Via the Long Island Business Blog, we note that in Forbes Magazine’s list of the USA’s most overpriced regions puts Long Island, N.Y. at number 7.

No. 7: Long Island, N.Y. – (Nassau-Suffolk, N.Y.)
Cost of Living: 40 of 50
Housing Opportunity: 48 of 50
Unemployment Rate: 17 of 50
Average Salary: 24 of 50

Indeed, though the median home price in the Los Angeles metro area has dipped from $525,000 to $319,000 over the last two years, Angelinos still face one of the least affordable housing markets in the country. According to the NAHB/Wells Fargo’s Housing Opportunity Index, only New York, Long Island, N.Y., and San Francisco are more expensive.

Obviously we talk a lot about prices here on HIB. It’s one of our favorite subjects.
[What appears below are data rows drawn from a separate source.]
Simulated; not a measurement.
{"formula": "TiFe6Ge6", "space_group": "P6/mmm", "property": "surface energy and work function", "of": {"face": "(1 0 -1 1)", "termination": "2 Ge, with 3 Fe at 0.31 Å beneath it as cut"}, "method": {"name": "r²SCAN on a slab", "program": "dft"}, "notes": ["The slab is bare and stoichiometric. A learned potential (PET-OMat) chose its cut and starting positions, from which r²SCAN relaxed it.", "The remaining notes are on the crystal's structure and ground state.", "r²SCAN puts the magnetic metals Cr, Fe and Co too low in energy beside many of their compounds, so one that has been made can seem unstable, most of all where that element is among its competing phases.", "r²SCAN can give a metal moments that are too large, or that the real one lacks, and can choose the wrong order."], "caution": "Some of these results are doubtful; see the notes after them.", "values": {"surface_energy_J_per_m2": null, "work_function_eV": null}, "structure": {"cell": {"a": 5.024, "c": 8.077}, "sites": [["Ti", "1a", 0, 0, 0], ["Fe", "6i", 0.5, 0, 0.2494], ["Ge", "2c", "1/3", "2/3", 0], ["Ge", "2d", "1/3", "2/3", 0.5], ["Ge", "2e", 0, 0, 0.3308]], "relaxed_in": "r²SCAN", "starting_structure": "a calculated one from the Materials Project", "slab": {"atoms": 39, "thickness_A": 11.5, "surface_cell": {"a": 5.02, "b": 9.51, "gamma": 74.7}}}, "ground_state": {"method": "r²SCAN", "program": "dft", "energy_above_hull_meV_per_atom": 7, "magnetic_order": "antiferromagnetic"}, "notes_on_the_results": {"notes": ["The slab, or the cell that it's set against, may not have kept the crystal's state of spins and orbitals. So its figures are unreliable, and none is given as a value.", "The cut breaks 21.7 Fe–Ge (2.48 to 2.60 Å), 8.7 Fe–Fe (2.51 Å), 8.7 Ti–Fe (3.22 Å), 4.3 Ti–Ge (2.90 Å) and 2.2 Ge–Ge (2.73 Å) bonds per nm², for the two new faces together."], "on_the_method": {"known_error": "None applies, since it gives no value."}}, "run_times": {"this_property": ["The learned potential PET-OMat, first guess at the structure, which DFT may not use (13 atoms): 7 s on 4 vCPUs (Intel Xeon).", "The learned potential PET-OMat, screening and relaxations of candidate slabs, 3 runs (at most 96 atoms): from 62 s (1 face) to 3.2 min (12 faces) on 16 vCPUs (AMD EPYC), summing to 5.6 min.", "r²SCAN relaxation in a fixed cell, 4 runs (spin-polarised, cell with vacuum): from 37 s (26 atoms, 64 k-points, 4 steps) to 3.9 min (39 atoms, 40 k-points, 6 steps) on 16 vCPUs (AMD EPYC), summing to 11 min.", "r²SCAN single point, 8 runs (spin-polarised): from 22 s (13 atoms, 1,089 k-points) to 3.7 min (39 atoms, 66 k-points, cell with vacuum) on 16 vCPUs (AMD EPYC), summing to 16 min.", "Together these used 8.8 vCPU-hours.", "These runs were for 4 cuts of its faces together."]}}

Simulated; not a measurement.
{"formula": "Pd5AgGe2", "space_group": "Immm", "property": "orbital make-up of the electronic states", "method": {"name": "r²SCAN, with Löwdin's projections of the states", "program": "our DFT code", "known_error": "In our tests on 61 crystals, our DFT code and VASP agreed within 0.05 eV on a centre and 1 point on a share nine times in ten, but another choice of orbitals often changes a share by 10 to 60% of itself, and typically moves a centre by 0.1 eV, or by 0.3 for an early metal's d and 0.7 for a metal's p."}, "notes": ["Our DFT code projects the states on free atoms' orbitals, made orthogonal by Löwdin's method, and our own script averages over energy, so counts and shares are approximate.", "A shell's centre is the mean energy of the middle 80% of its filled states, over all its element's atoms, and its marks are the means around their 10% and 90% points. Its count includes its share of the bonds, so a formally empty shell has one too.", "Energies are from the Fermi level, and states are counted down to −12 eV, or −17 for Ge 4s and Ge 4p. A shell may have gaps between its marks, so its centre is a mean and needn't be a level. Weight in a distant band can pull a mark far out, and the centre too.", "Densities of states are of both spins, and are converged to about 5%, except beside narrow peaks and in dips. Those at the Fermi level are averaged over about 0.1 eV, so beside a steep edge they take in its tail.", "The rest of the states lies in shells that aren't named, such as most elements' outer s, or in no orbital, as between the atoms. Most metals' empty p shells aren't projected on, so their neighbours' counts and shares take in part of that weight."], "structure": {"cell": {"a": 3.049, "b": 7.462, "c": 11.046}, "sites": [["Pd", "2a", 0, 0, 0], ["Pd", "8l", 0, 0.254, 0.3639], ["Ag", "2d", 0.5, 0, 0.5], ["Ge", "4i", 0, 0, 0.2241]], "relaxed_in": "r²SCAN", "starting_structure": "a calculated one from the Alexandria database"}, "values": {"filled_shells": {"Pd 4d": {"electrons_per_atom": 9.3, "centre_eV": -3.09, "lower_mark_eV": -5.2, "upper_mark_eV": -1.3}, "Ag 4d": {"electrons_per_atom": 9.9, "centre_eV": -4.34, "lower_mark_eV": -5.4, "upper_mark_eV": -2.6}, "Ge 4s": {"electrons_per_atom": 1.5, "centre_eV": -9.07, "lower_mark_eV": -11.1, "upper_mark_eV": -1.8}, "Ge 4p": {"electrons_per_atom": 2.6, "centre_eV": -4.39, "lower_mark_eV": -6.5, "upper_mark_eV": -1.0}}, "states_at_the_fermi_level_per_eV_per_atom": 0.34, "mean_states_per_eV_per_atom_in_ranges_from_the_fermi_level": {"−1.5 to 0 eV": 0.64, "−0.3 to 0 eV": 0.33, "0 to 0.3 eV": 0.34, "0 to 1.5 eV": 0.33}, "shares_at_the_fermi_level_percent": {"Pd 4d": 45, "Ge 4p": 24, "Ge 4s": 8, "Ag 4d": 1, "the rest": 21}, "states_at_the_fermi_level_per_eV_per_atom_of_its_element": {"Pd 4d": 0.25, "Ag 4d": 0.041, "Ge 4s": 0.11, "Ge 4p": 0.33}}, "ground_state": {"method": "r²SCAN", "program": "our DFT code", "energy_above_hull_meV_per_atom": 92, "magnetic_order": "none"}, "notes_on_the_results": {"notes": ["Within 1.5 eV of the Fermi level the density of states, per eV and atom and averaged over about 0.1 eV, is highest (1.19) at −1.25 eV. Within 1.5 eV of the Fermi level it is lowest (0.25) at +1.20 eV."]}, "run_times": {"this_property": ["Our DFT code, r²SCAN single point with density of states (8 atoms, 13×13×13 k-mesh, 23×23×23 k-mesh for the density of states): 93 s on 16 vCPUs (AMD EPYC)."]}}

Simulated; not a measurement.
{"formula": "LaAg", "space_group": "Pnma", "property": "Bader charges", "method": {"name": "r²SCAN, with Bader's analysis of the density", "program": "our DFT code", "known_error": "In our tests on over 100 crystals, our DFT code's and VASP's mean charges of an element differed by 0.01 e in the median, and by about 0.3 e at most, in perchlorates, where our DFT code's match a calculation with all the electrons."}, "notes": ["A Bader charge is not an oxidation state: in a salt it's usually smaller, and in an alloy it also counts how the atoms share the space.", "Our own script averages the atoms' charges, and gives any maximum of the density on a bond between two like atoms of a non-metal or metalloid to those atoms.", "Electrons between the atoms, as in an electride, count as an atom's unless the density has a maximum there."], "values": {"mean_charges_e": {"La": 1.26, "Ag": -1.26}, "mean_basin_volumes_Å3": {"La": 27.0, "Ag": 30.4}}, "structure": {"cell": {"a": 7.761, "b": 4.964, "c": 5.952}, "sites": [["La", "4c", 0.1807, 0.25, 0.1313], ["Ag", "4c", 0.0373, 0.25, 0.631]], "relaxed_in": "r²SCAN", "starting_structure": "a calculated one from the Open Quantum Materials Database"}, "ground_state": {"method": "r²SCAN", "program": "our DFT code", "energy_above_hull_meV_per_atom": 0, "magnetic_order": "none"}, "run_times": {"this_property": ["Our DFT code, r²SCAN single point with Bader charges (8 atoms, 400 k-points): 34 s on 4 vCPUs (AMD EPYC)."]}}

There’s been a lot of back and forth about this in the comments of late and I just wanted to weigh in a bit.

It’s really hard to know where prices are, at least in the short term. Median prices in the Village did actually go up a bit, but that’s very misleading. When you’re talking about a very small area with a small number of sales, changes in the median price reflect more a change in the mix of housing sold.

Two metrics we can look at, inventory and the difference in selling vs asking prices, point to a continued and sustained downward spiral in housing prices in the short and even medium term. The fact that these trends persist, even in the face of historic low mortgage rates, indicates to me that there’s still a lot of air in the housing bubble.

The bottom line is, houses aren’t appliances or cars. Each house is different and has its own individual price. There are good deals to be had, even in a hot market and there are bad deals (tons and tons of them) even in this terrible market.